Channel Estimation and Peak-to-Average Power Ratio Analysis of Narrowband Internet of Things Uplink Systems

Abstract

Narrowband Internet of Things (NB-IoT) is a cellular based promising low-power wide-area network (LPWN) technology standardized by the 3rd Generation Partnership Project (3GPP) in release-13 as a part of the future 5th Generation (5G) wireless communication systems. The main design target of NB-IoT was to enhance radio coverage by repeating signal over an additional period of time for the ultralow-end IoT devices that would be operated in extreme coverage environments. But the power efficiency of the low-cost NB-IoT user equipment (NB-IoT UE) in the uplink is the major concern. Coverage improvement from signal repetitions depends on the channel estimation quality at extremely bad radio conditions. The typical operating signal-to-noise ratio (SNR) for NB-IoT is expected to be much lower than the zero.

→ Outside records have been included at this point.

Simulation summary

C7H6ClNO2 [#2] (3 GPa) was studied in CHGNet 0.3.0+D3(BJ) (machine-learned potential), where its cell volume per atom equals 9 Å³/atom. Measurements on C7H6ClNO2 (P-1) at ambient pressure find a volume of 10.99 Å³/atom (293 K, diffraction).
InGa3PNAs2 [#25] was studied in PET-OMAD-S (machine-learned potential), where its cell volume per atom equals 20 Å³/atom.
Within GGA-PBEsol, ordered Sc0.5In0.5N [#156] (-3.6% strain along the [0001] axis, no transverse cell relaxation) is found to have an effective mass of electrons of 0.18 m_e.
Within MACE-MPA-0 (machine-learned potential), intermetallic Hf3Fe2Cu [#123] is found to have a G_VRH of 59.19 GPa, a polycrystalline Young's modulus (Hill) of 154.8 GPa, a second-order elastic constant C11 of 219.9 GPa, a second-order elastic constant C12 of 78.90 GPa, a second-order elastic constant C13 of 96.91 GPa and a second-order elastic constant C33 of 222.8 GPa.
V5Ru4Pt [P4/mmm] was studied in GGA-PBEsol, where its D(E) averaged from about 0.2 eV below to about 0.2 eV above EF equals 1.633 states/eV per atom, its spin polarisation of the electronic states near the Fermi level equals 9.94 % and its largest atomic spin magnetic moment equals 0.298 Bohr magnetons.
Within PET-OMat-S (machine-learned potential), Y4SiSe3 [#139] is found to have a G_VRH of 42.13 GPa, a polycrystalline Young's modulus (Hill) of 105.8 GPa, a second-order elastic constant C11 of 184.8 GPa, a second-order elastic constant C12 of 19.37 GPa, a second-order elastic constant C13 of 19.65 GPa and a second-order elastic constant C33 of 165.4 GPa.
intermetallic AlTaNb2W4 [#12] was studied in RPA@r²SCAN, where its ΔEf equals 0.0 eV/atom.
Ga4NP2As [Pmm2] was studied in GFN1-xTB (tight binding), where its cell volume per atom equals 20 Å³/atom.
ScB4N5 [I-4] was studied in PET-MAD-S 1.6+D3(BJ) (machine-learned potential), where its ΔEf equals -1.1 eV/atom.
Within SevenNet-l3i5 (machine-learned potential), intermetallic TiIr2 [#141] is found to have a second-order elastic constant C44 of 104.3 GPa, a Voigt-Reuss-Hill Poisson ratio ν_VRH of 0.349, a longitudinal wave velocity of the polycrystalline aggregate of 4.809 km/s, a transverse elastic wave velocity in the polycrystal of 2.317 km/s and a Debye temperature from elastic wave velocities of 315.6 K.
intermetallic HfZrPt2Pd4 [#123] ((110) in-plane biaxial strain of -1.6%) was studied in r²SCAN, where its cell volume per atom equals 16 Å³/atom.
intermetallic Zr4CuIn3 [#123] was studied in SevenNet-0 (machine-learned potential) (remark: without LO-TO splitting), where its top zone-centre optical mode equals 166 cm^-1.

A neutral Te_{Se} center (site 3 of 6) in NbW3Se6Te2 [Pm] (24-atom cell, μi = μi(pure element)) was studied in DFT (r2SCAN) (remark: doubtful: it includes the strain energy of another functional's geometry), where its defect formation energy equals 0.78 eV. A neutral V_{Ir} center (site 1 of 3) in Hf4Ir3Cu [Pmm2] (32-atom cell, μi = μi(pure element)) was studied in DFT (r2SCAN), where its defect formation energy equals 2.81 eV.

Calculated properties

SrTiO3 (Amm2), +2% biaxial strain in the (010) plane by r2SCAN meta-GGA => mean atomic volume 12 A^3/atom [experiment: unstrained SrTiO3 (Pm-3m): volume 11.85 Å³/atom (diffraction)]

First-principles data

| Compound | Space group | System | Theory | Atomic volume [A^3/atom] |
|---|---|---|---|---|
| YSc$_2$Pd$_3$ | No. 123 | pressure: 5 GPa | PBEsol | 18 |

Simulation summary

* Y2H2SeS3 [Pm], uniaxially strained by +1.5% along [010]: DD-r2SCANH theoretical minimum direct energy gap 4.048 eV
* Hf2GaC [R3m]: PBEsol incompressibility 146 GPa
* TiSi3C4 [R3m]: r²SCAN a-axis lattice constant 3.128 Å, lattice parameter c 31.17 Å, mass density 3.398 g/cm³, average nearest-neighbor distance 1.904 Å
* LuZn [Pm-3m], with the lattice vectors of ScZn: rev-vdW-DF2 elastic constant C44 72.88 GPa, νH 0.309, longitudinal sound velocity vl (polycrystalline) 4.020 km/s, polycrystalline transverse sound velocity 2.112 km/s, ΘD (elastic) 265.9 K
* Ba5AsP7 [Cm]: PBEsol mean atomic volume 29.1 Å^3/atom
* La6Al3Ga2Ge [C2]: HSE06 (remark: doubtful: the cell and its end members may not have kept one structure) E_mix (ref. La2AlGa and La2AlGe, both Amm2) -3.891 meV per atom
* Ca2Pd3Cu [R-3m], with the lattice vectors of Ca2Pd3Ag: HSE06 electronic DOS in a window of about ±0.2 eV centered on the Fermi energy 0.308 states/eV per atom
* Sc2MoZn5 [I4mm]: PBEsol elastic constant C33 140.8 GPa, elastic constant C44 66.00 GPa, νH 0.378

Calculated properties

Al3 Rh2 [Fddd] by r2SCAN meta-GGA => density of states within about 0.2 eV of the Fermi energy 0.253 states/eV per atom, relative energy E<sub>rel</sub> (reference: I4/mmm structure) 32.24 meV per atom
Ta2Se3 [P21/m], +1.5% biaxial strain in the (001) plane by LAK => density of states within about 0.2 eV of the Fermi energy 0.367 states/eV per atom
monoclinic trinickel tetraselenide by HSE06 hybrid DFT => density of states within about 0.2 eV of the Fermi energy 0.390 states/eV per atom
Zn2GaIn [Pmma], on the lattice of Zn2GaAl by DFT (PBEsol) => density of states within about 0.2 eV of the Fermi energy 0.295 states/eV per atom
Ti4IrCo [P4/mmm], +3.6% shear strain between [100] and [001] by DFT (PBEsol) => density of states within about 0.2 eV of the Fermi energy 0.631 states/eV per atom, spin polarization ratio near the Fermi energy 1.96 %, strain energy E<sub>s</sub> 5.274 meV per atom, σ<sub>shear</sub> 3.304 GPa
MgVCo4Ga2 [P4/mmm] by r2SCAN meta-GGA => density of states within about 0.2 eV of the Fermi energy 0.593 states/eV per atom, spin polarization ratio near the Fermi energy 54.42 %, largest atomic spin magnetic moment 0.565 μ_B
Pd7 Ta1 [I4/mmm], (110) plane strained biaxially by +3% by optB86b-vdW => density of states within about 0.2 eV of the Fermi energy 0.493 states/eV per atom
HfTaS2Te2 [P3m1] by SCAN => density of states within about 0.2 eV of the Fermi energy 0.531 states/eV per atom
Al2 Cu4 Ni1 [R-3m], uniaxial [11-20] strain of +2.4%, laterally clamped by DFT (PBEsol) => density of states within about 0.2 eV of the Fermi energy 0.376 states/eV per atom, strain energy E<sub>s</sub> 4.283 meV per atom, uniaxial stress σ (positive in tension) 4.700 GPa
As1 Cu1 Sn1 [R-3m] by r²SCAN+rVV10 => density of states within about 0.2 eV of the Fermi energy 0.261 states/eV per atom
Pd1 Pt2 Ta3 [P4/mmm] by r2SCAN meta-GGA => density of states within about 0.2 eV of the Fermi energy 0.596 states/eV per atom
Ga1 In1 Se3 [P6<sub>3</sub>/mmc], constrained to the InGaS<sub>3</sub> lattice by DFT (PBEsol) => density of states within about 0.2 eV of the Fermi energy 0.043 states/eV per atom
Sr2Ag2PSb [P-6m2], at 0.5 GPa by N12 => density of states within about 0.2 eV of the Fermi energy 0.052 states/eV per atom
Pd1 V5 [P4/mmm], (001) plane strained biaxially by +1.6% by optB88-vdW => density of states within about 0.2 eV of the Fermi energy 1.172 states/eV per atom
PbIn2O4 [R-3m] by r2SCAN meta-GGA => density of states within about 0.2 eV of the Fermi energy 0.111 states/eV per atom
Al1 C2 Ru1 Ti4 [P-6m2] by r2SCAN meta-GGA => density of states within about 0.2 eV of the Fermi energy 0.633 states/eV per atom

In this paper, we have proposed two efficient narrowband demodulation reference signal (NDMRS)-assisted channel estimation algorithms based on the conventional least squares (LS) and minimum mean square error (MMSE) estimation methods. The theoretical analysis and the link-level performance of our proposed estimation methods are presented. Simulation results exhibit that the proposed methods provide better estimation precision compared to the traditional LS and MMSE methods at the low SNR situations. Furthermore, we have analyzed the raised-cosine (RC) and square-root-raised cosine (RRC) pulse shaping to reduce peak-to-average power ratio (PAPR) as an uplink transmit filter. The PAPR values are evaluated through extensive computer simulations for both single-tone and multi-tone transmissions. Our evaluation results vindicate that the RRC pulse shaping with lower PAPR values is feasible to design of practical NB-IoT uplink transmitter and increases power efficiency.